EXERCISE REQUIREMENTS - Retype exactly the lines that run from the start of the data to the line holding "Te 0.008 2.326 8.181", including both, and only those.

== EXTRACTED RECORDS ==

Relaxed structures: Cd2Hg2STe3

One point defect at a time was put into Cd2Hg2STe3: Cd vacancy (next to 2 S and 2 Te); Cu interstitial; H interstitial. The perfect cell has 32 atoms. Its lattice was held, and the atoms relaxed.

A neutral Cd vacancy (next to 2 S and 2 Te) in Cd2Hg2STe3 (Pmm2), 32-atom cell, relaxed in r2SCAN:
{"group": "Fmm2", "cell": {"a": 9.091, "b": 18.192, "c": 25.34}, "sites": [["Cd", "4a", 0, 0, 0.0082], ["Cd", "4a", 0, 0, 0.2438], ["Cd", "4a", 0, 0, 0.7448], ["Cd", "8c", 0, 0.242, 0.0117], ["Cd", "8c", 0, 0.2495, 0.7473], ["Hg", "16e", 0.2336, 0.1264, 0.6102], ["Hg", "16e", 0.2494, 0.1167, 0.3829], ["S", "8c", 0, 0.1214, 0.0635], ["S", "8c", 0, 0.133, 0.556], ["Te", "8b", 0.25, 0.25, 0.181], ["Te", "8b", 0.25, 0.25, 0.4429], ["Te", "8c", 0, 0.1232, 0.8142], ["Te", "8c", 0, 0.1237, 0.3126], ["Te", "8d", 0.2248, 0, 0.4528], ["Te", "8d", 0.2486, 0, 0.6778]]}

A neutral Cd vacancy (next to 2 S and 2 Te) in Cd2Hg2STe3 (Pmm2), 32-atom cell, relaxed in PBEsol:
{"group": "Fmm2", "cell": {"a": 8.994, "b": 17.985, "c": 25.171}, "sites": [["Cd", "4a", 0, 0, 0.2551], ["Cd", "4a", 0, 0, 0.7561], ["Cd", "4a", 0, 0, 0.9932], ["Cd", "8c", 0, 0.2425, 0.9883], ["Cd", "8c", 0, 0.2489, 0.2525], ["Hg", "16e", 0.2347, 0.1265, 0.3899], ["Hg", "16e", 0.2486, 0.1166, 0.6171], ["S", "8c", 0, 0.1213, 0.9368], ["S", "8c", 0, 0.1318, 0.4444], ["Te", "8b", 0.25, 0.25, 0.0571], ["Te", "8b", 0.25, 0.25, 0.319], ["Te", "8c", 0, 0.1228, 0.1853], ["Te", "8c", 0, 0.1239, 0.6874], ["Te", "8d", 0.2205, 0, 0.5466], ["Te", "8d", 0.2485, 0, 0.3221]]}

A neutral Cu interstitial in Cd2Hg2STe3 (Pmm2), 32-atom cell, relaxed in r2SCAN:
33
Lattice="0 -9.0908 0 9.0959 -4.5454 0 0 4.5454 12.6699" pbc="T T T"
Te 8.974 -11.31 1.317
Te 4.613 -6.765 1.364
Te 9.093 -6.764 1.388
Te 4.496 -2.219 1.381
Hg 2.22 -6.763 2.79
Hg 6.745 -11.309 3.073
Hg 6.86 -6.764 3.101
Hg 2.255 -2.219 3.063
Te 6.782 -9.047 4.753
Te 2.257 -4.578 4.782
Te 6.782 -4.48 4.752
Te 2.257 0.14 4.781
Cu 1.476 -2.219 5.719
Cd 9.016 -9.144 6.441
Cd 9.017 -4.385 6.441
Cd 4.536 -9.031 6.465
Cd 4.537 -4.499 6.464
Te 0.041 -2.219 8.006
Te 4.613 -6.765 8.11
Te 4.544 -2.22 8.095
Te 0.008 2.326 8.181
Hg 2.272 -2.218 9.798
Hg 6.772 -2.219 9.825
Hg 2.357 2.327 9.791
Hg 6.816 -6.765 9.926
S 2.283 -4.487 11.106
S 6.835 -4.469 11.127
S 2.282 0.05 11.107
S 6.836 0.03 11.127
Cd 0.025 -4.517 12.355
Cd 4.546 -4.49 12.365
Cd 0.025 0.08 12.356
Cd 4.547 0.051 12.365

A neutral Cu interstitial in Cd2Hg2STe3 (Pmm2), 32-atom cell, relaxed in PBEsol:
33
Lattice="0 -8.9944 0 8.9924 -4.4972 0 0 4.4972 12.5857" pbc="T T T"
Te 8.875 -11.19 1.304
Te 4.547 -6.693 1.347
Te 8.991 -6.692 1.385
Te 4.443 -2.195 1.387
Hg 2.189 -6.693 2.805
Hg 6.682 -11.19 3.051
Hg 6.763 -6.694 3.064
Hg 2.223 -2.195 3.066
Te 6.712 -8.948 4.716
Te 2.243 -4.533 4.745
Te 6.712 -4.438 4.715
Te 2.242 0.143 4.746
Cu 1.454 -2.195 5.714
Cd 8.926 -9.027 6.392
Cd 4.497 -8.938 6.416
Cd 4.497 -4.444 6.416
Cd 8.924 -4.359 6.393
Te 4.543 -6.691 8.046
Te 0.038 -2.196 7.981
Te 4.476 -2.194 8.038
Te 0.011 2.302 8.106
Hg 6.698 -2.196 9.731
Hg 2.313 2.3 9.731
Hg 6.723 -6.693 9.824
Hg 2.249 -2.196 9.756
S 2.258 -4.446 11.035
S 6.758 -4.425 11.039
S 6.758 0.034 11.038
S 2.258 0.054 11.036
Cd 0.019 -4.472 12.278
Cd 4.503 -4.452 12.289
Cd 0.019 0.082 12.28
Cd 4.504 0.061 12.29

A neutral H interstitial in Cd2Hg2STe3 (Pmm2), 32-atom cell, relaxed in r2SCAN:
33
Lattice="0 -9.0908 0 9.0959 -4.5454 0 0 4.5454 12.6699" pbc="T T T"
Te 8.961 -11.427 1.393
Te 4.449 -6.856 1.445
Te 9.057 -6.856 1.444
Te 4.545 -2.336 1.393
Hg 2.124 -6.863 3.069
Hg 6.753 -6.915 3.065
Hg 2.286 -2.317 3.069
Hg 6.753 -2.253 3.167
Te 2.227 -4.587 4.741
Te 6.753 -4.604 4.726
Te 2.183 -0.042 4.742
Te 6.753 -9.099 4.843
Cd 9.091 -9.054 6.429
Cd 4.514 -4.577 6.391
Cd 8.992 -4.576 6.391
Cd 4.416 0.037 6.429
Te 4.343 -2.29 8.035
Te 0.067 2.255 8.035
Te 4.365 -6.801 8.131
Te 0.045 -2.256 8.13
Hg 6.753 -7.461 9.313
Hg 6.752 -2.187 9.353
Hg 2.263 -2.352 10.012
Hg 2.148 2.192 10.011
S 6.753 -0.161 11.104
S 2.15 -4.614 11.177
S 2.261 -0.068 11.177
S 6.753 -4.191 11.295
H 6.753 -3.131 12.124
Cd 4.525 -0.072 12.415
Cd 8.982 -0.072 12.415
Cd 4.338 -4.596 12.49
Cd 0.072 -0.051 12.49

A neutral H interstitial in Cd2Hg2STe3 (Pmm2), 32-atom cell, relaxed in PBEsol:
33
Lattice="0 -8.9944 0 8.9924 -4.4972 0 0 4.4972 12.5857" pbc="T T T"
Te 8.88 -11.297 1.387
Te 4.39 -6.778 1.428
Te 8.962 -6.779 1.428
Te 4.472 -2.303 1.387
Hg 6.676 -6.841 3.03
Hg 2.113 -6.792 3.068
Hg 2.246 -2.295 3.069
Hg 6.676 -2.23 3.112
Te 6.676 -4.553 4.663
Te 2.198 -4.54 4.725
Te 2.162 -0.042 4.725
Te 6.676 -9.006 4.784
Cd 4.478 -4.515 6.337
Cd 8.875 -4.515 6.337
Cd 8.966 -8.969 6.383
Cd 4.387 0.025 6.383
Te 4.33 -6.726 8.046
Te 4.344 -2.267 7.981
Te 0.03 -2.229 8.047
Te 0.017 2.23 7.981
Hg 6.676 -7.406 9.264
Hg 6.677 -2.196 9.434
Hg 2.232 -2.332 9.854
Hg 2.128 2.166 9.854
S 2.245 -0.069 11.05
S 2.115 -4.566 11.05
S 6.676 -0.14 11.066
S 6.676 -4.128 11.289
H 6.676 -3.123 12.21
Cd 4.444 -0.06 12.335
Cd 8.908 -0.06 12.336
Cd 4.24 -4.544 12.401
Cd 0.121 -0.046 12.401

===

SOLUTION FOR THIS PROBLEM -
Relaxed structures: Cd2Hg2STe3

One point defect at a time was put into Cd2Hg2STe3: Cd vacancy (next to 2 S and 2 Te); Cu interstitial; H interstitial. The perfect cell has 32 atoms. Its lattice was held, and the atoms relaxed.

A neutral Cd vacancy (next to 2 S and 2 Te) in Cd2Hg2STe3 (Pmm2), 32-atom cell, relaxed in r2SCAN:
{"group": "Fmm2", "cell": {"a": 9.091, "b": 18.192, "c": 25.34}, "sites": [["Cd", "4a", 0, 0, 0.0082], ["Cd", "4a", 0, 0, 0.2438], ["Cd", "4a", 0, 0, 0.7448], ["Cd", "8c", 0, 0.242, 0.0117], ["Cd", "8c", 0, 0.2495, 0.7473], ["Hg", "16e", 0.2336, 0.1264, 0.6102], ["Hg", "16e", 0.2494, 0.1167, 0.3829], ["S", "8c", 0, 0.1214, 0.0635], ["S", "8c", 0, 0.133, 0.556], ["Te", "8b", 0.25, 0.25, 0.181], ["Te", "8b", 0.25, 0.25, 0.4429], ["Te", "8c", 0, 0.1232, 0.8142], ["Te", "8c", 0, 0.1237, 0.3126], ["Te", "8d", 0.2248, 0, 0.4528], ["Te", "8d", 0.2486, 0, 0.6778]]}

A neutral Cd vacancy (next to 2 S and 2 Te) in Cd2Hg2STe3 (Pmm2), 32-atom cell, relaxed in PBEsol:
{"group": "Fmm2", "cell": {"a": 8.994, "b": 17.985, "c": 25.171}, "sites": [["Cd", "4a", 0, 0, 0.2551], ["Cd", "4a", 0, 0, 0.7561], ["Cd", "4a", 0, 0, 0.9932], ["Cd", "8c", 0, 0.2425, 0.9883], ["Cd", "8c", 0, 0.2489, 0.2525], ["Hg", "16e", 0.2347, 0.1265, 0.3899], ["Hg", "16e", 0.2486, 0.1166, 0.6171], ["S", "8c", 0, 0.1213, 0.9368], ["S", "8c", 0, 0.1318, 0.4444], ["Te", "8b", 0.25, 0.25, 0.0571], ["Te", "8b", 0.25, 0.25, 0.319], ["Te", "8c", 0, 0.1228, 0.1853], ["Te", "8c", 0, 0.1239, 0.6874], ["Te", "8d", 0.2205, 0, 0.5466], ["Te", "8d", 0.2485, 0, 0.3221]]}

A neutral Cu interstitial in Cd2Hg2STe3 (Pmm2), 32-atom cell, relaxed in r2SCAN:
33
Lattice="0 -9.0908 0 9.0959 -4.5454 0 0 4.5454 12.6699" pbc="T T T"
Te 8.974 -11.31 1.317
Te 4.613 -6.765 1.364
Te 9.093 -6.764 1.388
Te 4.496 -2.219 1.381
Hg 2.22 -6.763 2.79
Hg 6.745 -11.309 3.073
Hg 6.86 -6.764 3.101
Hg 2.255 -2.219 3.063
Te 6.782 -9.047 4.753
Te 2.257 -4.578 4.782
Te 6.782 -4.48 4.752
Te 2.257 0.14 4.781
Cu 1.476 -2.219 5.719
Cd 9.016 -9.144 6.441
Cd 9.017 -4.385 6.441
Cd 4.536 -9.031 6.465
Cd 4.537 -4.499 6.464
Te 0.041 -2.219 8.006
Te 4.613 -6.765 8.11
Te 4.544 -2.22 8.095
Te 0.008 2.326 8.181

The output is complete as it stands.